Oh, and I also finally got round to installing mains electricity!

All Change!

One of the good things about using block paving is how easy it is to rearrange at a later date. The pavers simply lift and can be rearranged. Like this…

After ripping out all of the old timber beds, the work bench and some of the paving, I used Accoya planks which were left over from renovating the veg beds to create a bed for the peach (centre-left, above). Two long pieces of timber were dug in so that their tops were at the level I wanted the bedding sand to be laid to.

In the picture above, you can see how these two ‘runners’ acted as level guides. The bedding mix was 6:1 sharp sand to cement. The addition of this small amount of cement ensures the mix is strong enough to resist settling — hopefully ensuring a stable, level floor — but weak enough that I will be able to easily dig it out if I need to in the future.

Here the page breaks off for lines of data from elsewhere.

crystal & symmetry & system & theory & remark & substitution energy E_sub [eV] \\
\hline
TaNb5N6 & Cm & Bi on the Nb site (BiNb) (site 1 of 5), site fraction 1/15 & SevenNet-0 (machine-learned potential) & - & 5.55 \\
WMo3Ge4Si4 & P4mm & Ga on the Si site (GaSi) (next to 3 Ge, 3 Mo, 2 Si and 2 W), site fraction 1/8 & PET-OMAD-S (machine-learned potential) & - & 0.54 \\
YScSi2O7 & C2 & Bi on the Si site (BiSi), site fraction 1/6 & r2SCAN & - & 8.34 \\
W2SeTe3 & Pm & Bi on the Te site (BiTe) (site 1 of 6), site fraction 1/12 & rev-vdW-DF2 & doubtful: it includes the strain energy of another functional's geometry & 1.06 \\
RhPtO4 & Cmmm & Bi on the Rh site (BiRh), site fraction 1/4 & PET-MAD-S 1.6 (machine-learned potential) & - & 0.12 \\
InLiO & P4/mmm & N on the O site (NO), site fraction 1/8 & SevenNet-0 (machine-learned potential) & - & 4.11 \\
LaPd2Ge2 & I4/mmm & Ba on the La site (BaLa), site fraction 1/5 & LAK & doubtful: it includes the strain energy of another functional's geometry & 1.33 \\
YSc2AlN4 & P2/m & Sr on the Y site (SrY), site fraction 1/4 & r²SCAN+rVV10 & doubtful: it includes the strain energy of another functional's geometry & 4.88 \\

DFT results

| crystal | space group | functional | result | measured |
|---|---|---|---|---|
| LiTlMgTe2 | P42/mmc | r2SCAN meta-GGA | cell volume per atom 30.3 Å³ per atom | - |
| rhombohedral GeClF3 | R3m, No. 160 | r2SCAN meta-GGA | net magnetic moment μ 0.00 μ_B/atom | - |
| cubic K2CaBeF6 | Fm-3m, No. 225 | DFT (PBE) | mass per unit volume 2.98 g/cm3; signed distance to the hull of all other phases (positive above) 166 meV atom⁻¹; atomization energy per atom 4.59 eV/atom | - |
| CrTaO4 | Cmmm | r²SCAN+U | net magnetic moment μ 0.00 μ_B/atom | - |
| rhombohedral Gd2O3 (gadolinium(III) oxide) | R-3c, No. 167 | DFT (PBE) | cell volume per atom 15.6 Å³ per atom | Gd2O3 (Ia-3): volume 15.80 Å³/atom (293 K, diffraction) |
| monoclinic BaFeOSI | C2/m, No. 12 | HSE06 hybrid DFT | calculated minimum direct energy gap 3.07 eV | - |
| Ca2Ni7ZnB2 | R-3m | r2SCAN meta-GGA | net magnetic moment μ 0.00 μ_B/atom | - |
| tetragonal Cs2CuAuBr6 | P42/mnm, No. 136 | r²SCAN+rVV10 | cell volume per atom 31.4 Å³ per atom | - |
| trigonal Mo5Se6Cl6 | P31m, No. 157 | r²SCAN+rVV10 | cell volume per atom 21.6 Å³ per atom | - |
| monoclinic Ag2TeS3 | Cc, No. 9 | r2SCAN meta-GGA | cell volume per atom 23.7 Å³ per atom | volume 22.90 Å³/atom (diffraction) |
| monoclinic Zn3Be2O5 | P21, No. 4 | DFT (PBE) | incompressibility 156 GPa | - |
| Li2YbSn | Fm-3m | r2SCAN meta-GGA | mass per unit volume 6.32 g/cm3; signed distance to the hull of all other phases (positive above) -21 meV atom⁻¹; atomization energy per atom 2.64 eV/atom; electronic DOS g(EF) 0.17 per eV per atom | - |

Simulation summary

[r²SCAN] Ga2In2P3As (Cmm2): G_VRH = 41.58 GPa, E_Hill = 104.9 GPa, ν (Hill average) = 0.261, empirical Vickers hardness estimate = 6.278 GPa, longitudinal sound speed in the polycrystalline material = 5.207 km/s, speed of sound (shear waves, polycrystal) = 2.961 km/s
[PET-OMat-S (machine-learned potential)] CoRu₂Mo (P-6m2): G_VRH = 110.7 GPa, E_Hill = 285.7 GPa, elastic modulus C11 = 371.7 GPa, elastic modulus C12 = 163.7 GPa, elastic modulus C13 = 142.1 GPa, elastic modulus C33 = 404.1 GPa
[PET-OMat-S (machine-learned potential)] Al₂Au₆Pd₃Ni₅ (C2): G_VRH = 39.23 GPa, E_Hill = 108.7 GPa, highest phonon frequency at q = 0 for the cell used in the calculation = 263.9 cm⁻¹, ΔH_mix relative to Pd₄Au₃Al (I4/mmm) and Ni₄Au₃Al (I4/mmm) = 22.44 meV atom⁻¹, ν (Hill average) = 0.385, longitudinal sound speed in the polycrystalline material = 4.001 km/s
[PBEsol] Ga3AlN3As (Pm): G_VRH = 68.87 GPa, E_Hill = 177.1 GPa, ν (Hill average) = 0.285, empirical Vickers hardness estimate = 10.40 GPa, longitudinal sound speed in the polycrystalline material = 6.502 km/s, speed of sound (shear waves, polycrystal) = 3.562 km/s
[PET-OMat-S (machine-learned potential)] Ni3AuZn2 (P4/mmm): G_VRH = 33.24 GPa, E_Hill = 92.97 GPa, elastic modulus C11 = 154.2 GPa, elastic modulus C12 = 151.7 GPa, elastic modulus C13 = 148.6 GPa, elastic modulus C33 = 170.6 GPa
[PBEsol] Ba2MgB2S6 (C2/m): G_VRH = 16.83 GPa, E_Hill = 44.92 GPa, ν (Hill average) = 0.335, longitudinal sound speed in the polycrystalline material = 4.370 km/s, speed of sound (shear waves, polycrystal) = 2.177 km/s
[SevenNet-0 (machine-learned potential)] HfRh6Al5 (Cmmm): G_VRH = 42.70 GPa, E_Hill = 119.4 GPa, ν (Hill average) = 0.398, longitudinal sound speed in the polycrystalline material = 5.277 km/s, speed of sound (shear waves, polycrystal) = 2.171 km/s, elastic-constant Debye temperature T_D = 302.0 K
[SevenNet-l3i5 (machine-learned potential)] Al₂Ga₈N₄As₅P (Pm): G_VRH = 27.30 GPa, E_Hill = 73.81 GPa, highest phonon frequency at q = 0 for the cell used in the calculation = 590.7 cm⁻¹, ΔH_mix relative to Ga₄AlN₂P₃ (R3m) and Ga₄AlN₂As₃ (R3m) = 5.116 meV atom⁻¹, ν (Hill average) = 0.352, empirical Vickers hardness estimate = 4.123 GPa
[PET-OMAD-S (machine-learned potential)] Pt₂AsN₃ (P2₁): G_VRH = 74.16 GPa, E_Hill = 190.1 GPa, highest phonon frequency at q = 0 for the cell used in the calculation = 791.7 cm⁻¹, ν (Hill average) = 0.281, longitudinal sound speed in the polycrystalline material = 4.510 km/s, speed of sound (shear waves, polycrystal) = 2.487 km/s
[SevenNet-l3i5 (machine-learned potential)] NiPt₂Ru₃ (P3m1): G_VRH = 68.38 GPa, E_Hill = 189.0 GPa, elastic modulus C11 = 362.7 GPa, elastic modulus C12 = 229.7 GPa, elastic modulus C13 = 205.9 GPa, elastic modulus C33 = 402.5 GPa
[PBEsol] MnCs₂Br₆ (Fm-3m): G_VRH = 6.34 GPa, E_Hill = 16.03 GPa, elastic modulus C11 = 17.55 GPa, elastic modulus C12 = 8.22 GPa, elastic modulus C44 = 7.79 GPa, highest spin moment of any atom = 2.958 μB
[MACE-MPA-0 (machine-learned potential)] Ti3Co2Al (P4/mmm): G_VRH = 57.21 GPa, E_Hill = 152.8 GPa, elastic modulus C11 = 230.3 GPa, elastic modulus C12 = 98.29 GPa, elastic modulus C13 = 124.8 GPa, elastic modulus C33 = 240.8 GPa
[Stillinger-Weber (force field)] ordered Hg₀.₂₅Zn₀.₇₅Se₀.₇₅Te₀.₂₅ (Pm): G_VRH = 27.48 GPa, E_Hill = 72.42 GPa, ν (Hill average) = 0.318
[MACE-MPA-0 (machine-learned potential)] ordered Sr₀.₅Ca₂.₅Zn₂Ga (P3m1): G_VRH = 22.17 GPa, E_Hill = 53.25 GPa, highest phonon frequency at q = 0 for the cell used in the calculation = 165.4 cm⁻¹, ΔH_mix relative to Ca₃Zn₂Ga (P-3m1) and Sr₃Zn₂Ga (P-3m1) = 8.676 meV atom⁻¹, ν (Hill average) = 0.201, longitudinal sound speed in the polycrystalline material = 4.007 km/s
[MACE-MPA-0 (machine-learned potential)] LaZn3Si (I4mm): G_VRH = 45.65 GPa, E_Hill = 113.9 GPa, elastic modulus C11 = 131.4 GPa, elastic modulus C12 = 32.12 GPa, elastic modulus C13 = 58.72 GPa, elastic modulus C33 = 115.2 GPa
[MACE-MPA-0 (machine-learned potential)] Li3AlGa2O6 (Cm): G_VRH = 40.99 GPa, E_Hill = 105.8 GPa, highest phonon frequency at q = 0 for the cell used in the calculation = 835.9 cm⁻¹, ΔH_mix relative to LiAlO₂ (R3m) and LiGaO₂ (R3m) = -4.983 meV atom⁻¹, ν (Hill average) = 0.291, longitudinal sound speed in the polycrystalline material = 6.244 km/s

formula & space group & system & functional & remark & result \\
\hline
perovskite SrZrO3 with 4 Ba for Sr in 8 formula units & - & one quasi-random cell, stress-free, space group Pmm2 & r2SCAN+rVV10 & not checked against measurements & average bond length at the Sr sites 2.770 Å; minimum bond length around Sr 2.566 Å; effective coordination number (ECN) of strontium 9; maximum displacement of strontium atoms from their ideal sites 0.11 Å; average bond length at the Ba sites 2.883 Å; minimum bond length around Ba 2.691 Å \\
aluminum adatom on the aluminum-terminated (101) face of Al$_4$Ca (I4/mmm) & - & ideal bulk truncation, energetically most favorable termination & r2SCAN + transition-state theory with r2SCAN vibrations & this method missed its lab check on pure metals' adatoms; this ideal face wouldn't be stable in equilibrium & log10 D of the defect itself, not weighted by its concentration, in cm²/s at 300 °C along [010] -6.8 \\
4H-silicon carbide & - & Zr-on-Si substitution, 4H phase, neutral defect at the cubic (k) Si site, averaged over crystal directions & HSE06 (partly with r2SCAN force constants) + T-matrix and Boltzmann transport & the same calculation in r2SCAN missed its lab check; from a small supercell, whose images affect the defect strongly & phonon thermal conductivity at 300 K and a defect density of 1 × 10¹⁷ cm⁻³ 465 W m-1 K-1; phonon thermal conductivity at 300 K and a defect density of 1 × 10¹⁸ cm⁻³ 427 W m-1 K-1; phononic thermal conductivity at 300 K with 1 × 10¹⁹ defects per cubic centimetre 326 W m-1 K-1; k$_{ph}$ (300 K, defect conc. 1e20 cm⁻³) 173 W m-1 K-1 \\
beta-Si3N4 & P63/m & interstitial Ag, net spin 0 μB at charge +1 and 1 μB at charge 0 & DD-r2SCAN & - & configuration-coordinate difference ΔQ between the q = +1 and q = 0 equilibrium geometries 1.17 amu^½ Å; largest shift in atomic position between the relaxed +1 and 0 charge states 0.14 Å \\
H added to a threefold-coordinated Si atom (bonded to three C) near the interface of SiO$_2$ with the polar surfaces of 4H-SiC (model 3) & - & at a depth of 0.7 Å in 4H-SiC, measured from interface 1 between its Si face (0001) and SiO$_2$ & DFT (r2SCAN) & one site in one model; shallow levels aren't counted; a lower structure may be missing & most stable charge state from the VBM to the CBM of 4H-SiC 0.00 e \\
short-circuited Mo(110)/Hf$_{0.5}$Zr$_{0.5}$O$_2$(001)/Mo(110) capacitor with a polar Pca2_1 film & - & 8 cation planes thick, ordered alloy, bcc Mo strained to fit the film, abrupt single-domain model, polarization counted from cubic fluorite, with 1/6 O removed for each outermost cation at its top interface, at the top electrode & PBEsol with a finer k-mesh on r2SCAN+rVV10 geometries & the same calculation in r2SCAN+rVV10 missed its lab check; includes any change in the interface's bonding & electron barrier change ΔΦ$_n$ upon polarization switching (away from the electrode minus toward it) 0.14 eV \\
amorphous 2:1:1 indium-gallium-zinc oxide & - & O atom (bonded to 1 In, 1 Ga and 2 Zn; 2.83 Å from the defect) at an O vacancy (charge 0; the missing O was bonded to 2 In and 2 Zn; nearest metals Zn at 1.6 Å, In at 1.9 Å, In at 2.2 Å, Zn at 2.4 Å and In at 3.5 Å) & DFT (r2SCAN) & not checked against measurements; a learned potential made the glass; with the core hole its sign may differ & ΔE$_B$(O 1s, initial state) with respect to the pristine-film O average 0.61 eV; initial-state O 1s core-level binding energy shift relative to the same atom in the defect-free structure 0.18 eV \\
amorphous 1:1:4 indium-gallium-zinc oxide & - & O atom (bonded to 1 In, 1 Ga and 1 Zn; 1.95 Å from the defect) at interstitial H (charge -1; as a hydroxyl; nearest metals Zn at 2.4 Å, Zn at 2.5 Å, Ga at 2.5 Å, Ga at 2.8 Å and In at 3.2 Å) & HSE06 on r2SCAN geometries & such values missed their lab check; a learned potential made the glass; it may ionize in a larger cell; metals trap two of the electrons, and in HSE06 such forms are almost never as stable as charge +1; includes a lasting rearrangement of the glass & ¹⁷O quadrupolar coupling constant C_Q 5.32 MHz \\
amorphous In-Ga-Zn oxide (In:Ga:Zn = 1:3:2) & - & O atom (neighbours Ga at 1.87 Å (which has 4 O), Ga at 1.87 Å (4 O), Ga at 1.88 Å (4 O)), defect-free, quenched sample 4, 1 eV broadening, energy scale calibrated to ZnO's measured peak & r2SCAN with a full core hole & not checked against measurements; a learned potential made the glass & oxygen K-edge photoabsorption cross section at peak 1 of 2 1.27 Mb; O K-edge XANES peak height (absolute cross section, 2nd of 2 peaks) 1.23 Mb \\
amorphous In-Ga-Zn oxide (In:Ga:Zn = 2:2:1) & - & O atom (bonded to 1 In and 2 Ga; 2.45 Å from the defect) at interstitial H (charge -1; as H on metal; nearest metals In at 1.7 Å, Ga at 2.5 Å, Ga at 2.6 Å, Zn at 3.2 Å and Ga at 3.3 Å) & LAK on r2SCAN geometries & such values missed their lab check; a learned potential made the glass; usually not the lowest form at this charge; includes a lasting rearrangement of the glass & ¹⁷O quadrupolar coupling constant C_Q 5.33 MHz \\
gaseous ZrF3(NHMe2) & - & name: (dimethylamine)trifluorozirconium & ωB97M-V//ωB97X-D3(BJ) & not checked against measurements & EA_ad 0.36 eV \\
the reaction CHNC* → CH* + CN* on Co/Si-terminated CoSi(100) & - & - & optB88-vdW//rev-vdW-DF2 & not checked against measurements & reaction energy with each species adsorbed separately -0.12 eV \\
thermal ALD of PtSi on Si-terminated PtSi(011) (axes b < a < c) from Pt(CH2CHCH2)2, then Si2Cl6, then H2 & - & doses: 10 Pa for 2 s then 100 Pa for 10 s then 100 Pa for 10 s, with 5 s purges & a mean-field microkinetic model on optB88-vdW//rev-vdW-DF2 (worse than guessing on published processes) & this model missed its lab check; growth from the precursor alone may be false; the model has no sink for the precursor's carbon, so any that stays limits growth; saturation is unsure, as dense layers rebuild the surface; self-limited growth, off the film's composition, with solid C favoured & net Pt deposition per ALD cycle at 300 °C 3.0 atoms/nm²; net Si deposition per ALD cycle at 300 °C 0.00 atoms/nm² \\
Ga-site-doped GaN (P63mc, [Mg]/([Mg]+[Ga]) = 2.78%, N_Mg = 1.2×10²¹ cm⁻³) & - & neutral dopants in a periodic supercell, undoped r2SCAN lattice parameters, without SOC & HSE06 on r2SCAN geometries & this method missed its lab check & optical (conductivity) effective mass of holes in the c direction (undoped host, RBA, same carrier density) 1.34 m0; rigid-band basal-plane (⊥ c) hole optical mass of the dopant-free host at the same carrier concentration 1.37 m0 \\
reaction TiCpCl2* + AlH3Cl* → TiHCpCl2* + AlH2Cl* on Al-terminated Al3Ti(110) & - & - & optB88-vdW//rev-vdW-DF2 & this method puts whole depositions too far uphill & reaction energy with each species adsorbed separately -0.21 eV \\
gas-phase conversion of SiH$_2$I$_2$ to SiH$_2$IOCHO via protonolysis by HCOOH with release of HI & - & - & ωB97X-D3(BJ) & - & length of the new silicon–oxygen bond in the first reaction product 1.68 Å; Mayer bond index for the Si-O bond formed in the first product 1.08; partial atomic charge (Hirshfeld) on Si in product 1 0.37 e; d(H–I) of the new bond in the second product 1.61 Å; Mayer bond order between the newly bonded H and I atoms in the second product 0.99 \\
bare W(110) & - & (2,4-dimethylpentadienyl)(ethylcyclopentadienyl)ruthenium adsorbed, 1.13 nm² cell, gas at 10 Pa & transition-state theory on r2SCAN+rVV10 & crowded by its periodic images; the adsorbed molecule has a nearly broken bond & log10 of the equilibrium fractional coverage by the intact molecule at 250 °C, ignoring reactions 0.0 \\
Sn at the Σ5 (210)[001] symmetric tilt grain boundary in fcc Ir & - & substituting for Ir 1.9 Å from the boundary plane, one solute atom per 0.83 nm² & DFT (r2SCAN) & this method missed its lab check & segregation energy relative to a substitutional site in bulk Ir (negative = favorable segregation) -0.74 eV \\
diamond cubic Si & Fd-3m & interstitial W, net spin 1 μB at charge +1 and 0 μB at charge 0 & hybrid DFT (HSE06) & other motions may carry the capture; such barriers missed their lab check, and real ones can be far lower & Marcus barrier for electron capture in charge state +1 1.32 eV \\
MgO(111) after surface hydroxylation, with 13.1 OH/nm² in bridging positions & - & Cl atom (bonded to Ti; accepting an H bond from O; one of 4 alike) of intact adsorbed TiCl4, adsorption density 1.09 nm⁻² & HSE06 ΔSCF on r2SCAN+rVV10 geometries & its lab check passed, but had no case like this; a bond of the surface opens & BE(Cl 2p3/2) relative to E$_{vac}$ of the surface prior to adsorption (single-line experimental calibration) 200.98 eV \\
O at an interstitial site in amorphous In-Ga-Zn oxide (In:Ga:Zn = 3:1:2 at. ratio) & - & at a site where it rests at charge 0 as a peroxide ion, with O bonded to Zn at 2.02 Å, and O bonded to Zn at 1.93 Å, Ga at 1.98 Å, In at 2.39 Å & hybrid DFT (HSE06) & a learned potential made the glass; not checked against measurements, and a related check on crystals missed; a single hole may be bound too weakly; one site in one model & effective correlation energy U_eff -0.41 eV \\
polar Pca2₁ phase of HfO$_2$ with 25 cat.% Ti & - & 0 GPa, Hf$_{24}$Ti$_8$O$_{64}$ quasirandom supercell, single configuration & DFT-LDA & not checked against measurements & isotropic aggregate bulk modulus, (K$_V$ + K$_R$)/2 215 GPa; VRH shear modulus 112 GPa \\
gaseous InMe(CF3)⁺ & - & singlet, cation of: methyl(trifluoromethyl)indium & ωB97X-D3(BJ) & - & Hirshfeld charge of the indium atom 0.96 e; Hirshfeld charge on the CH₃ ligand 0.07 e; Hirshfeld (stockholder) charge of the trifluoromethyl moiety -0.02 e \\
argutite (germanium dioxide) & - & Ta-on-Ge substitution & hybrid DFT (HSE06) & spin-orbit coupling matters here, and is left out; less sure for a partly filled d or f shell; the host's gap may be too narrow; this method missed its lab check & donor level (+/0) above E$_v$ 3.65 eV; donor level (+/0) below E$_c$ 0.16 eV \\
perovskite-phase SrHfO$_3$ with Al occupying 1 of the Hf sites and F occupying 1 of the O sites in 8 formula units & - & most stable configuration found, fully relaxed cell, P1 symmetry & r2SCAN+rVV10 & not checked against measurements & theoretical VBM–CBM gap 4.57 eV \\
an extra Ru atom in hydrogenated amorphous silicon carbonitride (SiCN:H) with 21% H & - & charge 0, mean over cells & DFT (r2SCAN) & not checked against measurements; the glass is a bond-switching model; an electronic state is unsure; the guest binds to a flaw of the glass in some cells; a lower path may be missing & barrier to diffuse 10 Å from its lowest-energy site 5.62 eV \\
adsorbate cyclo[CH(SiH$_3$)CHCHCHCH] on a CoSi$_2$(110) slab with Co and Si both in the terminating layer & - & - & r2SCAN+rVV10//rev-vdW-DF2 & the same calculation in rev-vdW-DF2 missed its lab check on binding energies & ΔG of adsorption at 200 °C and a pressure of 10 Pa, harmonic adsorbate model -0.27 eV; ΔG of adsorption at 300 °C and a pressure of 10 Pa, harmonic adsorbate model 0.03 eV; ΔG of adsorption at 400 °C and a pressure of 10 Pa, harmonic adsorbate model 0.32 eV \\
gaseous TiCl3(OiPr) & - & name: trichloro(isopropoxo)titanium & ωB97M-V//ωB97X-D3(BJ) & - & energy change of the anion on relaxation from the neutral geometry -0.69 eV \\
an isolated pair of neutral Cr and Ga atoms & - & lowest electronic state found & scalar-relativistic r2SCAN & - & HOMO eigenvalue at an interatomic distance of 0.25 Å -6.13 eV; HOMO eigenvalue at an interatomic distance of 0.3 Å -5.21 eV; HOMO eigenvalue at an interatomic distance of 0.35 Å -5.42 eV; HOMO eigenvalue at an interatomic distance of 0.4 Å -5.31 eV; HOMO eigenvalue at an interatomic distance of 0.45 Å -5.24 eV; HOMO eigenvalue at an interatomic distance of 0.5 Å -4.19 eV \\
gaseous Ni(MeCp)(allyl) & - & name: (allyl)(methylcyclopentadienyl)nickel & ωB97X-D3(BJ) & - & shortest central atom–ligand distance d(Ni–C) 1.939 Å; maximum Ni–C distance (central atom to ligand) 2.174 Å; MeCp-Ni-allyl angle 176 degrees \\
H-covered GaN(0001), strained by −3.0% in its plane & - & reaction H* + H* → H2(g) (recombinative desorption) at two neighbouring top atoms (Ga-H and Ga-H), three-quarters of the surface atoms H-terminated, A = 0.99 nm² per cell & r2SCAN+rVV10 & this method missed its lab check on barriers & ΔE‡ 2.61 eV; barrier for the back reaction of the adsorbed products 0.41 eV \\
H2O2 adsorbed on fluorinated monoclinic ZrO2(-111), with 18.0 F per nm² & - & coverage 0.75 per nm², intact & rev-vdW-DF2//r2SCAN+rVV10 & not checked against measurements; the surface is metastable, as it has a lower form; a bond of the surface opens & adsorption energy (negative if bound) -0.90 eV \\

I used a long board to tamp down the bedding mix in short sections. Once firm and level I could quickly lay four or five rows of pavers. Only the last paver in each row needed cutting, so the whole job was relatively quick (about 3 days). That said, my arms, wrists and back ached for a week afterwards! This is the price the DIYer pays.

Kiln dried sand brushed into the joints locked the paving together. By luck, I had just enough bricks left over from a previous job to neatly finish repaving the greenhouse. By just enough, I mean there were literally just two bricks left over!

Because the timber-edged bed (left above) is made of Accoya it is basically permanent and maintenance free. It should last the lifetime of the greenhouse.